> Description of the task:
If a line in the data below holds the word "negative", copy it.

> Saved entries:

{"compound": "Sn4Ni3Pt", "space_group": "R3m", "method": "PBE", "ρ [g/cm3]": 9.866, "average nearest-neighbor distance [angstrom]": 2.649, "cell parameter a [angstrom]": 8.146, "c-axis lattice parameter [angstrom]": 7.434, "average of the 13 shortest interatomic distances from the Pt site [angstrom]": 3.105}
{"compound": "tin monoxide", "space_group": "Pmn21", "system": "(010) biaxial strain, ε = -3%", "method": "r²SCAN+rVV10", "lowest zone-center optical phonon frequency (negative if imaginary) [cm⁻¹]": 102.7}
{"compound": "Ba2NF", "space_group": "P-3m1", "system": "+1.5% biaxial strain in the (0001) plane", "method": "GLLB-SC", "remark": "doubtful", "directionally averaged hole effective mass (harmonic mean) [m_e]": 3.513}
{"compound": "Na2MgCoF7", "space_group": "Imma", "method": "PBE+U", "magnetic moment [μB/atom]": 0.00}
{"compound": "Nb3ZrN4", "space_group": "R-3m", "method": "PET-MAD-S 1.6 (machine-learned potential)", "enthalpy of formation [eV per atom]": -1.33}
{"compound": "Ti2S3Se", "space_group": "P3m1", "system": "-2.4% biaxial strain in the (0001) plane", "method": "PBE+D3(BJ)", "density of states within about 0.2 eV of the Fermi energy [states/eV per atom]": 0.288, "elastic strain energy [meV/atom]": 11.47, "mean in-plane normal stress in the tension-positive convention [GPa]": -3.943}
{"compound": "NiPt2Fe6Mn", "space_group": "P4mm", "method": "PBEsol", "remark": "doubtful", "cell parameter a [angstrom]": 2.651, "c-axis lattice parameter [angstrom]": 16.90, "ρ [g/cm3]": 11.73, "average nearest-neighbor distance [angstrom]": 2.500}
{"compound": "Ti3Zr3C2N4", "space_group": "Cm", "system": "+2% strain applied along the [010] axis", "method": "r²SCAN", "cell parameter a [angstrom]": 16.30, "b lattice parameter [angstrom]": 3.218, "c-axis lattice parameter [angstrom]": 5.454, "ρ [g/cm3]": 6.125, "average nearest-neighbor distance [angstrom]": 2.184, "minimum first-shell coordination distance d_min of C [angstrom]": 2.175}
{"compound": "L11 CuPt", "space_group": "R-3m", "system": "(0001) biaxial strain, ε∥ = +2%, ε⊥ = 0", "method": "PBEsol", "calculated VBM–CBM gap [eV]": 0.00}
{"compound": "HfCdZnGeO6", "space_group": "R3", "method": "mBJ", "calculated smallest direct gap [eV]": 4.302}
{"compound": "Zn2GeP2I2", "space_group": "C2", "method": "PET-OMat-S+D3(BJ) (machine-learned potential)", "V/N [A^3/atom]": 26.1}
{"compound": "tin nitride", "space_group": "I-43d", "method": "PBEsol+D3", "elastic constant C44 [GPa]": 57.91}
{"compound": "GaIn2LuO6", "space_group": "R3", "method": "MACE-MPA-0 (machine-learned potential)", "V/N [A^3/atom]": 12.4}
{"compound": "Ba3ZrTi2O9", "space_group": "P4/mmm", "system": "+3% biaxial strain in the (100) plane", "method": "HSE03", "calculated VBM–CBM gap [eV]": 2.89}
{"compound": "LiLaVAs2", "space_group": "Pmmm", "system": "spins ferromagnetic", "method": "LDA", "V/N [A^3/atom]": 18.5}
{"compound": "2H delafossite copper aluminum oxide", "method": "PBEsol", "V/N [A^3/atom]": 9.9, "lab value": "volume 9.99 Å³/atom (diffraction)"}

HSE06 gives In4AsN3 (Pm-3m) (remark: doubtful: the cell and its end members may not have kept one structure) an E_mix (ref. InN and InAs, both Fm-3m) of 451.1 meV per atom.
Calculated properties

HSE06+D3 predicts that a two-dimensional crystal of copper(III) fluoride (#12) (2-layer slab) has a calculated VBM–CBM gap of 3.64 eV.
AM05 predicts that a ruthenium-on-indium substitution (Ru_In) in indium bismuthide (#129) (substituted fraction x = 1/16) (remark: doubtful: it includes the strain energy of another functional's geometry) has a ΔE_sub of 1.27 eV.
r2SCAN predicts that a neutral calcium-site vacancy (V_Ca) in Ca2Au4AgGa3 (#115) (30-atom cell, μi = μi(pure element)) has a formation energy of 3.18 eV.
r2SCAN+SOC predicts that a tungsten-on-hafnium substitution (W_Hf) in hexagonal hafnium diboride (substituted fraction x = 1/8) has a ΔE_sub of 2.93 eV.
HISS gives a (10-10)-oriented surface of Ti3Rh4Au (#166) (3.8 Å thick layer) a calculated VBM–CBM gap of 0.00 eV.
r2SCAN predicts that Lu substituting for Sn in α-Sn (Fd-3m) (6.25% Lu) has a D(E) averaged from about 0.4 eV below to about 0.4 eV above EF of 0.338 states/eV per atom.
r2SCAN gives neutral antisite scandium on the indium sublattice (Sc_In) (13-fold site) in SrSc2In3 (#123) (24-atom cell, μi = μi(pure element)) a formation energy of 1.51 eV.
PBEsol predicts that ordered ZnSn0.25Ge0.75N2 (#1) has a conduction-band effective mass of 0.15 m0.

tetragonal WRu4Al3 in P4/mmm
functional: HSE
calculated band gap: 0.00 eV

monoclinic La3NOSe2 in C2/m
functional: GGA-PBEsol
hole mass (harmonic mean over directions): 1.349 m_e
highest zone-centre vibration of the computed cell: 529.0 cm⁻¹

Simulation summary

formula & space group & method & remark & result \\
\hline
Au2Br3IK6 & C2 & r2SCAN+D4 & doubtful: it includes the strain energy of another functional's geometry & formation energy -1.4 eV per atom \\
Co7Mn & Fm-3m & DFT-PBEsol & - & lowest optical phonon at the zone centre (negative if imaginary) 132.7 cm⁻¹ \\
BiKO2 & C2/c & DFT-r2SCAN & - & lowest optical phonon at the zone centre (negative if imaginary) 65.76 cm⁻¹; mean electronic relative permittivity 3.944; long-wavelength refractive index (mean over directions) 1.986 \\
IrNbZn & P-62m & DFT-HSE06 & - & density of states within about 0.2 eV of the Fermi level 0.619 states/eV per atom \\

> Task solution:
{"compound": "tin monoxide", "space_group": "Pmn21", "system": "(010) biaxial strain, ε = -3%", "method": "r²SCAN+rVV10", "lowest zone-center optical phonon frequency (negative if imaginary) [cm⁻¹]": 102.7}
Co7Mn & Fm-3m & DFT-PBEsol & - & lowest optical phonon at the zone centre (negative if imaginary) 132.7 cm⁻¹ \\
BiKO2 & C2/c & DFT-r2SCAN & - & lowest optical phonon at the zone centre (negative if imaginary) 65.76 cm⁻¹; mean electronic relative permittivity 3.944; long-wavelength refractive index (mean over directions) 1.986 \\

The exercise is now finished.